While you are nearing retirement age there are common things most retiree’s look at achieving. A retiree wants to have a piece of mind that their final years are in order. They want to make sure their heirs are financially ok, that they are able to enjoy the rest of their lives vacationing and doing things they weren’t able to accomplish while they were working to provide for their families. They may have made sacrifices that have cost them a bit of money. Now they are looking at options to clear all debts to enjoy what life has to offer instead of worrying. Some want to prepare for the worst such as needing long term care and don’t want to be a burden on their family. At retirement age they are on a fixed income and many want to plan before that happens. There are options for you to start eliminating your debts. One option is looking at your pension plan.
Eligibility to Take Pension
Most people wait to withdraw their pension plan until they are retired around age 65 or the age their pension plan administrator has set. If they take the pension earlier they may lose out on the entire sum they are eligible for. Waiting until their retirement age helps a person receive their pension tax free. Taking it beforehand would put a person in a taxable situation. Unlike a 401k or IRA plan you are not eligible to take a loan against your pension. You can take cash from your pension in one of two ways: a lump sum or monthly payments. There is not a right or wrong choice. Each has their advantages and disadvantages. It’s wise to always discuss this option with your financial advisor.
Lump Sum Advantages vs. Disadvantages
A lump sum payment is taking all of the cash from your pension at once.

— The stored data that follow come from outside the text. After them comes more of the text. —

Computed values

| Formula | Theory | Remark | Result |
|---|---|---|---|
| a single C adatom on bare GaN(10-10) | r2SCAN+rVV10 | - | shortest interatomic distance to N at the top of the lowest hopping barrier 1.28 Å; height above the topmost atom of the clean surface at the saddle point of the lowest-barrier hop -0.02 Å; q_Bader at the saddle point of the easiest hop 0.44 e; absolute value of the Hirshfeld-projected spin moment on the adatom, easiest-hop TS 0.00 Bohr magnetons |
| a single Cu adatom on bare AlN(10-10) | r2SCAN+rVV10 | - | shortest interatomic distance to N at the top of the lowest hopping barrier 2.27 Å; height above the topmost atom of the clean surface at the saddle point of the lowest-barrier hop 1.30 Å; q_Bader at the saddle point of the easiest hop 0.01 e; absolute value of the Hirshfeld-projected spin moment on the adatom, easiest-hop TS 0.37 Bohr magnetons |
| single Hf adatom on clean TiN(100) | r2SCAN+rVV10 | the program warned about an electronic state | distance to the closest N atom at the energetically most favorable site 1.99 Å; elevation above the unadsorbed surface's outermost atom at the energetically lowest site 1.97 Å; Bader charge at the preferred adsorption site 0.40 e; Hirshfeld spin moment (absolute value) of the adsorbed atom at its global-minimum adsorption site 0.76 Bohr magnetons |
| isolated Ru adatom on Ru(0001) with 0.25 ML N | DFT-PBEsol | functionals disagree on its spin; the added element's arrangement is assumed | distance to the closest N atom at the energetically most favorable site 1.85 Å; elevation above the unadsorbed surface's outermost atom at the energetically lowest site 0.80 Å; Bader charge at the preferred adsorption site 0.30 e; Hirshfeld spin moment (absolute value) of the adsorbed atom at its global-minimum adsorption site 0.00 Bohr magnetons |
| isolated Ru_ad on Cu(100) with a 1/4 ML N adlayer | r2SCAN+rVV10 | the added element's arrangement is assumed | distance to the closest N atom at the energetically most favorable site 1.73 Å; elevation above the unadsorbed surface's outermost atom at the energetically lowest site 1.36 Å; Bader charge at the preferred adsorption site 0.72 e; Hirshfeld spin moment (absolute value) of the adsorbed atom at its global-minimum adsorption site 0.47 Bohr magnetons |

DFT results

Cu3Pt [C2/m, monoclinic]; PET-MAD-S 1.6 (machine-learned potential); V/N 12.6 Å³/atom
Cd6SeSTe4 [Cm, monoclinic]; LDA; V/N 30.8 Å³/atom
SnPbS2 [R-3m, rhombohedral]; PET-MAD-S 1.6 (machine-learned potential); V/N 25.8 Å³/atom
graphite (C) [P63/mmc]; rev-vdW-DF2; V/N 8.7 Å³/atom [experiment: volume = 8.82 Å³/atom (diffraction)]
TiHfS4 [Pc, monoclinic]; PET-OMAD-S (machine-learned potential); V/N 18.5 Å³/atom
Cd4SSe3 [Cm]; Stillinger-Weber (force field); V/N 26.9 Å³/atom
AsSbSTe2 [R3m, rhombohedral]; PET-MAD-S 1.6+D3(BJ) (machine-learned potential); V/N 27.8 Å³/atom
ThCr2Si2-type Rh2BaAs2 [I4/mmm, tetragonal]; r²SCAN; V/N 21.4 Å³/atom
Ga4InP2Sb3 [Imm2, orthorhombic]; LDA; V/N 25.6 Å³/atom
B2 CoAl [Pm-3m, cubic]; MEAM (force field); V/N 11.7 Å³/atom
CaHF [F-43m, cubic]; PET-MAD-S 1.6 (machine-learned potential); V/N 13.3 Å³/atom
ZrHfSe2Te2 [Pm, monoclinic]; PBE+D3(BJ); V/N 26.5 Å³/atom
ScBS3 [I-4m2, tetragonal]; MACE-MPA-0 (machine-learned potential); V/N 17.6 Å³/atom
Sb2Te3 [Pnma, orthorhombic]; PET-OMAD-S+D3(BJ) (machine-learned potential); V/N 29.3 Å³/atom [experiment: Sb2Te3 (R-3m): volume = 31.24 Å³/atom (diffraction)]
AlCu3 [Pmmn, orthorhombic]; EAM (force field) (remark: doubtful: it relaxed to a cell whose proportions differ from the given one's by over 8%); V/N 13.2 Å³/atom
TiSiO4 [Cmmm, orthorhombic]; LDA; V/N 8.9 Å³/atom
Ruddlesden-Popper CdRb2Cl4; PBE; V/N 33.6 Å³/atom
Cd2STe [P3m1, trigonal]; PBEsol; V/N 29.3 Å³/atom
TiSe [P63/mmc]; PBEsol; V/N 16.5 Å³/atom [experiment: volume = 17.06 Å³/atom (diffraction)]
Sn2CGe [R3m]; PET-MAD-S 1.6 (machine-learned potential); V/N 21.9 Å³/atom
Sn3SiGe4 [P-43m, cubic]; GFN1-xTB (tight binding); V/N 26.7 Å³/atom
ZrTiO4 [I-4m2, tetragonal]; PBEsol; V/N 12.8 Å³/atom
costibite CoSbS [Pmn21]; PBEsol; V/N 16.4 Å³/atom [experiment: volume = 17.15 Å³/atom (diffraction)]
In4NPAs2 [R3m, rhombohedral]; PBEsol; V/N 24.1 Å³/atom
TaB [Fm-3m, cubic]; PET-OMAD-S (machine-learned potential); V/N 11.9 Å³/atom [experiment: TaB (Cmcm): volume = 11.21 Å³/atom (diffraction)]
Zn2TeSe [P-4m2, tetragonal]; Stillinger-Weber (force field); V/N 25.6 Å³/atom
YMg2 Laves phase; PBEsol; V/N 25.3 Å³/atom [experiment: volume = 25.65 Å³/atom (diffraction)]
ZnMg2As2P4 [P-42m, tetragonal]; PET-MAD-S 1.6 (machine-learned potential); V/N 21.3 Å³/atom
Al2In2SbPAs2 [Pm, monoclinic]; r²SCAN; V/N 26.3 Å³/atom
AlNi2Sb [Pmn2_1, orthorhombic]; PBE; V/N 14.9 Å³/atom
Al3InO6 [Cm, monoclinic]; PBE; V/N 10.9 Å³/atom
beta-TaNO [P2_1/c, monoclinic]; PET-OMat-S (machine-learned potential); V/N 10.9 Å³/atom [experiment: volume = 10.66 Å³/atom (diffraction)]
First-principles data

formula & symmetry & case & theory & energy in PBE above the mixture of its competing phases [meV per atom] \\
\hline
ScAlN2 & R-3m & compare: mixture & PBE against the same mixture & 172 \\
tetragonal Na$_{2}$ZnSnS$_{4}$ & - & compare: mixture & PBE against the same mixture & 8 \\
Au$_{3}$AsSe$_{3}$ & R3c & compare: mixture & PBE against the same mixture & 46 \\
Sc$_{3}$Pt$_{3}$AlSi$_{2}$ & P$\bar{6}$2m & compare: mixture & PBE against the same mixture & 14 \\
LiH$_{6}$AsO$_{6}$ & R3 & compare: mixture & PBE against the same mixture & 41 \\
SrUTi$_{2}$O$_{6}$ & Pmn2$_{1}$ & compare: mixture & PBE against the same mixture & 81 \\
Ba3CeNiO6 & R-3c & compare: mixture & PBE against the same mixture & 71 \\
Ti$_{2}$Ta$_{3}$Si$_{3}$ & P6$_{3}$/mcm & compare: mixture & PBE against the same mixture & 40 \\
CrOCl & Pmmn & compare: mixture & PBE against the same mixture & 24 \\
Th7Ni3As14 & Imm2 & compare: mixture & PBE against the same mixture & 22 \\
Nb$_{3}$CN$_{2}$ & P6$_{3}$/mcm & compare: mixture & PBE against the same mixture & 36 \\
Pt$_{2}$C$_{2}$O$_{2}$Cl$_{3}$ & Cm & compare: mixture & PBE against the same mixture & 93 \\
Li2AgF6 & P42/mnm & compare: mixture & PBE against the same mixture & -3 \\
Co$_{4}$ZnAl$_{3}$ & Im$\bar{3}$m & compare: mixture & PBE against the same mixture & 13 \\
Pt2GaI7 & I41 & compare: mixture & PBE against the same mixture & 51 \\
rock-salt NbC & Fm$\bar{3}$m & compare: mixture & PBE against the same mixture & 24 \\
BaBe(OH)$_{4}$ & I4cm & compare: mixture & PBE against the same mixture & 38 \\
K$_{2}$BaSiO$_{4}$ & I4/mcm & compare: mixture & PBE against the same mixture & 54 \\
Mo2GaC MAX phase & P63/mmc & compare: mixture & PBE against the same mixture & 6 \\
marcasite LiO2 & Pnnm & compare: mixture & PBE against the same mixture & 29 \\
SnP & P6$_{3}$/mmc & compare: mixture & PBE against the same mixture & 85 \\
Yb3Ga4Al5 & P4/mmm & compare: mixture & PBE against the same mixture & 14 \\
KOH·2H$_{2}$O & P4mm & compare: mixture & PBE against the same mixture & 5 \\
half-Heusler YNiBi & F$\bar{4}$3m & compare: mixture & PBE against the same mixture & -77 \\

| Crystal | Space group | Method | Result |
|---|---|---|---|
| Bi11 O36 Sb1 Sc12 | P1 | r2SCAN meta-GGA | bulk modulus B 94 GPa |
| Ba4 Cs3 K3 O12 Ta2 | Cm | r2SCAN+rVV10 | ΔE$_{f}$ -2.57 eV per atom |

Calculated properties

At the r2SCAN level, Tm6C2O2N in P-3m1 shows a bulk modulus of 121 GPa.

According to r2SCAN, GaAl2As3 in P3m1 has a bulk modulus of 75 GPa.

According to r2SCAN, CaO has a bulk modulus of 117 GPa. In experiments on CaO (Fm-3m), the bulk modulus is 112 GPa (298 K, isothermal).

At the r2SCAN level, LuTaN2 in P63/mmc shows a bulk modulus of 276 GPa.

At the r2SCAN level, Gd2AsO2 in Cmce shows a bulk modulus of 63 GPa.

According to r2SCAN, Ti2O2N in Pmmn has a bulk modulus of 210 GPa.

According to r²SCAN+rVV10, InSiPSe in R3m has a bulk modulus of 34 GPa.

According to r2SCAN, Sc4N3 in Cmmm has a bulk modulus of 164 GPa.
Computed values

sinoite (Si₂N₂O), antisite O on the N sublattice, charge -2, spin 1/2, about C1 symmetry, nucleus: Si with 2 O at 1.71 to 1.75 Å and 2 N at 1.75 to 1.81 Å, 2.83 Å from the atom with the most spin by DFT-HSE06 (remark: this charge is never the stable one) -> Voronoi spin population of the atom 0.186 electrons, s contribution to the site's PAW-sphere spin magnetisation 0.035 electrons, Np↑ − Np↓ in the atom's PAW sphere 0.052 electrons, integrated d spin density inside the atomic PAW sphere 0.019 electrons
Mo(CO)₄ + CO dissociation channel of the isolated Mo(CO)₅ molecule by B2GP-PLYP-D3(BJ)//ωB97X-D3(BJ) (remark: not checked against measurements) -> bond dissociation energy D_0 1.67 eV
Ru(cyclo[C(CHCH3)CHCHCHCHCH]) adsorbed on Ru(0001) by optB88-vdW//rev-vdW-DF2 (remark: the same calculation in rev-vdW-DF2 missed its lab check) -> formation energy relative to Ru(s), CH₄(g) and H₂(g) 6.77 eV
La-doped HfO₂/SiO₂ bilayer on the Si(001) substrate, mean line of the regular O atoms inside the amorphous SiO2 on the channel's lower face in a stack by PBEsol on HSE06 geometries (remark: one small model of the interface) -> 1σ site-to-site variation in initial-state ΔBE(O 1s) 0.18 eV
gaseous GaCl2(dmae), name: dichloro(2-dimethylaminoethoxo)gallium by binary-encounter-Bethe (BEB) theory on Hartree-Fock orbitals with an ωB97M-V threshold (remark: not checked against measurements) -> total electron-impact ionization cross section at 70 eV 21.3 Å², total electron-impact ionization cross section at 100 eV 21.1 Å², total electron-impact ionization cross section at 200 eV 17.2 Å², total electron-impact ionization cross section at 500 eV 10.4 Å², total electron-impact ionization cross section at 1000 eV 6.42 Å²
one magnesium atom on free-standing graphene with a double vacancy whose 4 edge atoms are replaced by oxygen by rev-vdW-DF2 on r2SCAN+rVV10 geometries (remark: the same calculation in r2SCAN+rVV10 missed its lab check; the top is a crossing of two electronic states; may not be converged) -> energy of the transition state for crossing the sheet, with the free atom as zero -0.19 eV, energy difference between the penetration transition state and an adatom on the pristine sheet, positive if the transition state is higher -0.04 eV
platinum (111) substrate carrying an adsorbed layer of atomic iodine, cell cross-section 1.29 nm^2 by harmonic free energies on RPBE//rev-vdW-DF2 (remark: rough, and ignores reactions) -> θeq(200 °C, 10 Pa I2) 4.7 per nm², θeq(300 °C, 10 Pa I2) 3.1 per nm², θeq(400 °C, 10 Pa I2) 3.1 per nm²
interstitial H in amorphous In-Ga-Zn oxide (In:Ga:Zn = 2:1:3) by DD-PBE0 (remark: a learned potential made the glass; not checked against measurements; some of its traps are shallow in r2SCAN, and may ionise in a larger cell) -> standard deviation of the (+1/-1) charge transition level over sites 0.21 eV, spread (1σ) of the +1/-1 defect transition level over sites, once any downhill hop has occurred in each charge state 0.22 eV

{"formula": "In3Ga3Se4Te2", "case": "isolated sheet", "xc": "r2SCAN", "remark": "doubtful", "E_vac − E_VBM [eV]": 5.7}
{"formula": "Ru6Cd5P", "sg": "Immm", "case": "5 GPa", "xc": "r2SCAN", "magnetization M [μB per atom]": 0.4}
{"formula": "WNi3", "sg": "Pm-3n", "xc": "PBEsol+DMFT", "theoretical VBM–CBM gap [eV]": 0.0}
{"formula": "Zn3CdHgSeTe4", "sg": "Pm", "case": "+3% uniaxial strain along [010]", "xc": "r2SCAN", "atomic volume [Å³/atom]": 30}
{"formula": "HfNi2Al5", "sg": "I4/mmm", "xc": "AM05", "atomic volume [Å³/atom]": 14}
{"formula": "Ti7Mo6", "sg": "R-3m", "case": "biaxial ε∥ = +0.75%, (0001) plane", "xc": "PBEsol", "density of states within about 0.4 eV of the Fermi energy [states/eV per atom]": 1.093, "E_strain [meV atom⁻¹]": 1.495, "average in-plane normal stress (+ tensile, − compressive) [GPa]": 2.255}
{"formula": "Ta5Cr4", "sg": "I4/mmm", "case": "-2% biaxial strain in the (110) plane", "xc": "r2SCAN", "perpendicular strain ε⊥ along the (110) normal [%]": 2.280}
{"formula": "MgFePd6", "sg": "P4/mmm", "case": "+2% biaxial strain in the (001) plane", "xc": "HSE06", "magnetization M [μB per atom]": 0.6}
{"formula": "C10H8N2", "sg": "P2_1/c", "case": "[001] axis strained uniaxially by +3%", "xc": "r²SCAN+D3(BJ)", "E_strain [meV atom⁻¹]": 0.203, "applied uniaxial stress (σ > 0 for tension) [GPa]": 0.160}
{"formula": "Ni3Ag2PtCu9", "sg": "Cm", "xc": "vdW-DF-C09", "remark": "doubtful: the smearing may have much effect on the result", "maximum site-projected spin moment [μB]": 0.000}
{"formula": "C5Cl2BrI2N", "sg": "P2_1/c", "xc": "HSE06+D3(BJ)", "bulk modulus B0 [GPa]": 11}
{"formula": "Nb7Cu", "sg": "I4/mmm", "xc": "LDA", "density of states within about 0.2 eV of the Fermi energy [states/eV per atom]": 1.062}
{"formula": "Pt2Al3", "sg": "P-3m1", "xc": "SevenNet-0 (machine-learned potential)", "formation energy [eV atom⁻¹]": -1.0, "experimental value": "formation enthalpy = -475 kJ/mol (quoted from the de Boer and Pretorius compilations)"}
{"formula": "Rb3NbSe3Te", "sg": "Cmc2_1", "case": "Cm ordered phase, 40% dissimilar pairs", "xc": "r2SCAN", "electron band mass [m_0]": 1.10}
{"formula": "Ag7Cu3", "sg": "C2/m", "xc": "PBEsol", "atomic volume [Å³/atom]": 15}
{"formula": "Pb4S3Te", "sg": "Amm2", "xc": "RPA@r²SCAN", "formation energy [eV atom⁻¹]": -0.6}
{"formula": "CuFeS2", "sg": "P-4m2", "xc": "PET-OMat-S (machine-learned potential)", "atomic volume [Å³/atom]": 18, "experimental value": "volume = 18.03 Å³/atom (diffraction)"}
{"formula": "C6H10O3", "sg": "P3_2", "case": "2 GPa", "xc": "r²SCAN+D3(BJ)", "minimum optical phonon frequency ω_min at the Γ point (imaginary modes negative) [cm^-1]": 41.85}
{"formula": "Ti2CuAl2", "sg": "I4mm", "case": "+1% biaxial strain in the (001) plane", "xc": "PET-MAD-S 1.6 (machine-learned potential)", "atomic volume [Å³/atom]": 15}
{"formula": "RbAlP", "sg": "C2/m", "case": "[010] axis strained uniaxially by +1.6%", "xc": "PBEsol", "hole effective mass (harmonic mean over directions) [m_0]": 0.445, "E_strain [meV atom⁻¹]": 1.156, "applied uniaxial stress (σ > 0 for tension) [GPa]": 0.966}
{"formula": "NbMoSe4", "sg": "Cmm2", "xc": "r²SCAN+rVV10", "theoretical VBM–CBM gap [eV]": 0.0}
{"formula": "CdO", "sg": "Fm-3m", "xc": "LDA", "density of states within about 0.2 eV of the Fermi energy [states/eV per atom]": 0.211, "⟨vF⟩ [10⁵ m/s]": 2.378, "G_VRH [GPa]": 58.88, "Young's modulus E in the Hill approximation [GPa]": 157.8, "elastic stiffness coefficient c11 [GPa]": 258.5, "elastic stiffness coefficient c12 [GPa]": 118.0}
{"formula": "Cs3RbSe2", "sg": "P-4m2", "xc": "PBEsol", "εs": 7}
{"formula": "HgTl2PbBr4", "sg": "C2/m", "case": "biaxial ε∥ = -0.5%, (100) plane", "xc": "GLLB-SC", "electron band mass [m_0]": 0.38}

{"formula": "orthorhombic SiTe", "sg": "Cmc21, no. 36", "case": "(010) slab", "xc": "r2SCAN+D4", "γ_surf [J m⁻²]": 0.13}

Simulation summary

According to r²SCAN+rVV10, the etch step (*O)2Si(OH)2 + H3PO4(g) → (*O)Si(OH)2(OPO(OH)2) + *OH (H3PO4 breaking the Si-O back bond) on OH-terminated α-quartz SiO2(0001) (geminal silanols, 9.7 OH/nm²) (simulation box with 1.44 nm² in-plane area) (remark: charges from the smooth valence density) has a QTAIM charge of the reacting Si atom in the transition state of 3.21 e and a QTAIM charge of the reacting H atom in the transition state of 0.67 e.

Mg2GeO4 (P4122) was studied in HSE06 (remark: without LO-TO splitting), where its highest phonon wavenumber at q = 0 (without LO–TO splitting) equals 740 cm^-1. As measured, Mg2GeO4 (Fd-3m) has a highest zone-centre phonon of 777 cm⁻¹ (powder, Raman).

Sr$_{2}$ZrSnSi$_{2}$O$_{10}$ (P-1) was studied in r2SCAN (remark: without LO-TO splitting), where its highest phonon wavenumber at q = 0 (without LO–TO splitting) equals 952 cm^-1.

Within r2SCAN, a neutral niobium interstitial (Nb_{i}) in Cs5Nb2S4Br9 [Immm, No. 71] (relative to the pure elements, supercell of 40 atoms) is found to have a formation energy of -0.23 eV. Within HSE06, neutral antisite tantalum on the hafnium sublattice (Ta_{Hf}) in HfTa2C2 [Immm, No. 71] (relative to the pure elements, supercell of 35 atoms) (remark: doubtful: it includes the strain energy of another functional's geometry) is found to have a formation energy of 0.71 eV. Within optB88-vdW, a neutral cadmium interstitial (Cd_{i}) in CsCdZn3As3 [Pmm2, No. 25] (relative to the pure elements, supercell of 32 atoms) (remark: doubtful: it includes the strain energy of another functional's geometry) is found to have a formation energy of 2.17 eV. Within PBEsol, a neutral silicon monovacancy (V_{Si}) in LaPd2Al4Si [P4/nmm, No. 129] (relative to the pure elements, supercell of 32 atoms) is found to have a formation energy of 2.43 eV. Within r²SCAN+rVV10, a neutral chromium monovacancy (V_{Cr}) in NbCr [Pm-3m, No. 221] (Cr-rich case, periodic cell with 32 atoms) is found to have a formation energy of 1.78 eV. Within r²SCAN+D3(BJ), neutral antisite gallium on the arsenic sublattice (Ga_{As}) (next to 2 Al, 1 Ga and 1 In) in InGaAlAs3 [C2, No. 5] (relative to the pure elements, supercell of 36 atoms) is found to have a formation energy of 2.71 eV. A neutral strontium monovacancy (V_{Sr}) (next to 4 S and 2 Se) in ordered SrS0.2Se0.8 [I4/mmm, No. 139] (relative to the pure elements, supercell of 30 atoms) was studied in HSE06 (remark: doubtful: it includes the strain energy of another functional's geometry), where its formation energy equals 7.82 eV. Neutral antisite selenium on the sodium sublattice (Se_{Na}) (site 2 of 2) in Na2BeGeSe4 [I-4, No. 82] (relative to the pure elements, supercell of 32 atoms) was studied in r²SCAN+rVV10 (remark: doubtful), where its formation energy equals 4.10 eV. A neutral strontium interstitial (Sr_{i}) in SrGa2O4 [I-42d, No. 122] (relative to the pure elements, supercell of 28 atoms) was studied in HSE06 (remark: doubtful: it includes the strain energy of another functional's geometry), where its formation energy equals 2.98 eV. Within PBEsol, a neutral aluminum monovacancy (V_{Al}) (site 2 of 2) in Ga2AlP3 [P3m1, No. 156] (relative to the pure elements, supercell of 36 atoms) is found to have a formation energy of 4.80 eV. A neutral arsenic monovacancy (V_{As}) in ordered In0.5Ga0.5As0.25Sb0.75 [Amm2, No. 38] (relative to the pure elements, supercell of 32 atoms) was studied in HSE06 (remark: doubtful: it includes the strain energy of another functional's geometry), where its formation energy equals 2.67 eV. A neutral F interstitial in Na3Ba3PBi2 [P31m] (27-atom cell, from the pure elements) was studied in LDA (remark: doubtful: it includes the strain energy of another functional's geometry), where its formation energy equals -4.40 eV. Within r2SCAN, a neutral lead monovacancy (V_{Pb}) (next to 3 S and 3 Se) in ordered PbS0.4Se0.6 [C2/m, No. 12] (relative to the pure elements, supercell of 30 atoms) is found to have a formation energy of 2.47 eV. Within r2SCAN, a neutral manganese monovacancy (V_{Mn}) in TaNbMoMn [F-43m, No. 216] (relative to the pure elements, supercell of 32 atoms) is found to have a formation energy of 2.71 eV. Within r2SCAN, a neutral P vacancy in Ba4SnP [P4/mmm] (24-atom cell, from the pure elements) is found to have a formation energy of 3.60 eV. Within r2SCAN, neutral interstitial hydrogen (H_{i}) in MgSc2InN [P4/mmm, No. 123] (relative to the pure elements, supercell of 30 atoms) is found to have a formation energy of 0.23 eV.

- Advantages: You can take care of all of your debts at once. You can also control your investments and not have to worry about your company’s financial health and loss of your pension. You can invest your money wisely and leave it for your heirs.
- Disadvantages: There is always the temptation to spend too much. You also could reduce any future government benefits. You have to be careful not to spend all of your money.
Monthly Payments Advantages vs. Disadvantages
A monthly payment is an option many people choose. They are comforted with knowing they have this steady form of income a month.
- Advantages: You will have a steady form of monthly income. Your spouse or beneficiary may be able to receive the payouts after you die.
- Disadvantages: If you need emergency funding you won’t have access to it right away.
No matter which option you take this is your chance to help set a positive financial future for yourself and your family. Having the ability to take cash from your pension is not an option too many people have as it is being phased out of many jobs. If you are unsure of your options you can also talk to your family members as well. Be sure to consider your lifelong decisions you’ll have to make.